Although it's not likely to happen, if ten WUs are completed and none can be uploaded, the oldest one will be deleted so that a new WU can be downloaded.
Re: general questions about WUs
Posted: Thu Feb 26, 2009 5:57 pm
by MtM
Miscommunication I think. I ment the above example, but with the corrupted queue.dat indicating to the client that slot 5 is empty ( without having uploaded the wuresults_05.dat file ). So the client will not continue to try to upload as it thinks the slot is empty.

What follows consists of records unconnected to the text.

Computed values

Task: estimate the LDA result for a two-dimensional (2D) nanosheet of VSn₂PtS₈ (strained +0.8% along both in-plane axes).
Answer: work function 6.1 eV

Q: What does MACE-MPA-0 (machine-learned potential) give for ScLuS₃ (R-3c)?
A: The energy of formation is -1.7 eV/atom.

Task: estimate the GFN1-xTB (tight binding) result for Mo3ReS8 (Pmm2) (+0.5% uniaxial strain along [100]).
Answer: calculated band gap 0.0 eV

Q: What does PET-OMat-S (machine-learned potential) give for Ge₄S₅Te₃ (Cm) (remark: doubtful: it relaxed to a cell whose proportions differ from the given one's by over 8%; without LO-TO splitting)?
A: The top optical phonon is 316 cm-1.

Q: What does AM05 give for BaGeO3 (Amm2)?
A: The calculated band gap is 1.1 eV.

Q: What does PBEsol give for Ga₃NO₃ (P6₃/m) ((0001) in-plane biaxial strain of +0.5%)?
A: The lattice constant a is 8.283 Å, the lattice constant c is 3.099 Å, the density is 4.891 g/cm³, the mean distance to the nearest neighbour is 1.858 Å, the shortest distance from Ga to its first shell of neighbours is 1.833 Å and the longest distance from Ga to its first shell of neighbours is 1.897 Å.

Task: estimate the rSCAN result for Li₆NBr₃ (Fm-3m) (12 GPa).
Answer: volume 14 Å³/atom
Measurements on Li6NBr3 (Fm-3m) at ambient pressure find a volume of 17.59 Å³/atom (diffraction).

Task: estimate the PBEsol result for InGaZnO₄ (IGZO) (R3m).
Answer: lattice constant a 3.318 Å, lattice constant c 25.80 Å, density 6.359 g/cm³, mean distance to the nearest neighbour 1.985 Å, shortest distance from Zn to its first shell of neighbours 1.971 Å and longest distance from Zn to its first shell of neighbours 1.996 Å
In experiments on InGaZnO4 (amorphous), the density is 5.9 g/cm³ (film, X-ray reflectivity).

Task: estimate the PBEsol result for HgZnSSe (R3m) (under uniaxial strain of -3.6% in the [0001] direction, other dimensions fixed).
Answer: mean distance to the nearest neighbour 2.412 Å, shortest distance from Se to its first shell of neighbours 2.396 Å and longest distance from Se to its first shell of neighbours 2.579 Å

Task: estimate the PBE result for Cd₃Se₂Te (Imm2).
Answer: energy of formation -0.6 eV/atom

Task: estimate the PBE result for Pd₃HgCd₃Sn (Pm) ((100) biaxial strain, ε_∥ = +2%, ε_⊥ = 0).
Answer: density of states within about 0.2 eV of the Fermi level 0.342 states/eV per atom and mean in-plane stress, positive in tension 3.483 GPa

Task: estimate the PBEsol result for InGaN2 (P3m1) (+2.4% biaxial strain in the (0001) plane) (remark: doubtful: the gap is so narrow that the bands may be inverted).
Answer: hole mass (harmonic mean over directions) 0.118 m_e

Task: estimate the PET-OMAD-S (machine-learned potential) result for In₂BrI (Cm).
Answer: bulk modulus 20 GPa

Q: What does PBE give for HfTiNbVN₄ (P2/m)?
A: The net moment is 0.1 μB/atom.

Task: estimate the PBE result for Cd₅ZnO₆ (P2/m).
Answer: volume 13 Å³/atom

Task: estimate the LDA result for In₂F (P-3m1).
Answer: density of states within about 0.2 eV of the Fermi level 0.323 states/eV per atom and mean Fermi velocity 9.536 10⁵ m/s

Task: estimate the PBE+D3(BJ) result for HfTaS₃Se (P3m1) (-2.25% uniaxial strain parallel to [1-100]).
Answer: volume 20 Å³/atom

Task: estimate the PBE+U result for Eu₅Ga₂B₈ (P4/mbm).
Answer: lattice constant a 7.392 Å and lattice constant c 9.389 Å

Q: What does PBEsol give for ZnO (zinc(II) oxide) (P4₂/mnm)?
A: The volume is 12 Å³/atom.
When ZnO (P63mc) is measured, the volume is 11.80 Å³/atom (diffraction).

Q: What does PBEsol give for delta-hafnium mononitride ((001) biaxial strain, ε_∥ = +1.5%, ε_⊥ = 0)?
A: The density of states within about 0.2 eV of the Fermi level is 0.303 states/eV per atom, the mean Fermi velocity is 10.84 10⁵ m/s, the energy relative to the unstrained cell is 11.33 meV/atom and the mean in-plane stress, positive in tension is 10.15 GPa.

Q: What does PBE give for wolframite indium niobate (strained +1.8% in shear between [001] and [010])?
A: The energy relative to the unstrained cell is 0.829 meV/atom and the shear stress is 1.179 GPa.

Task: estimate the PBEsol result for TaMoC₂ (R-3m).
Answer: energy of formation -0.3 eV/atom

Task: estimate the SCAN result for VMoGeSi₃ (Amm2).
Answer: density of states within about 0.2 eV of the Fermi level 0.340 states/eV per atom

Q: What does PBEsol give for Cu₂NiSn (Amm2) ((001) in-plane biaxial strain of +1%)?
A: The longest distance from Sn to its first shell of neighbours is 2.744 Å and the strain normal to the (001) plane is -1.092 %.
First-principles data

layered hexagonal (held flat) AlN with Zn on 8.33% of the cation sites and Ta on 4.17% of the cation sites, stress-free, one quasi-random Al42Zn4Ta2N48 cell
functional: r2SCAN+rVV10
effective coordination number of Al: 4.6
mean bond length at Al sites: 1.946 Å
effective coordination number of Zn: 4.6
mean bond length at Zn sites: 2.067 Å
effective coordination number of Ta: 4.7
mean bond length at Ta sites: 1.991 Å

interstitial Si in the Rh(111) subsurface, energetically most favourable site 2.15–4.3 Å into the slab, at 1.8 Si atoms per square nanometre
functional: r2SCAN+rVV10 on rescaled rev-vdW-DF2 geometries
remark: the same calculation in rev-vdW-DF2 missed its lab check on pure metals; the slab may have a lower magnetic state; metastable, as a structure with a displaced host atom lies lower
absorption energy (Si taken from solid Si, negative if exothermic): 1.60 eV
energy relative to adsorbed Si: 2.92 eV

the gas-phase ion-pair formation e⁻ + Re(NH2) → Re⁺ + NH2⁻ + e⁻
functional: CCSD(T)//ωB97X-D3(BJ)
remark: not checked against measurements
thermochemical threshold Eth(0 K): 9.48 eV

amorphous In-Ga-Zn oxide (In:Ga:Zn = 5:1:3), O atom (of those within 4 Å) whose 1s level changes most at interstitial H (charge -1)
functional: HSE06 on r2SCAN geometries
remark: such values missed their lab check; a learned potential made the glass; some sites include a lasting rearrangement of the glass; most sites probably have a lower form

Would the client just use the slot, since the queue indicates the slot is empty? I would assume so. But what happens when that wu is done, will the new resultsfile overwrite the old one, or will it error out and dismiss the just folded wu because it doesn't want to overwrite an existing results file?
Re: general questions about WUs
Posted: Thu Feb 26, 2009 8:56 pm
by bruce
If the client thinks the slot is empty, technically, the wuresults file is already lost. We already talked about that. You can choose to use qfix but if you don't use it a new WU will eventually be downloaded because the slot is empty and queue.dat is not corrupt.
Re: general questions about WUs
Posted: Fri Feb 27, 2009 9:33 am
by MtM
Ok I was just wondering if it would lead to troubles if there is an existing results file which the client doesn't know about. Would be ashame if it started on that slot, proceeded to 100% and then error out since it for some reason might not overwrite the existing results file
Sorry for the confusion.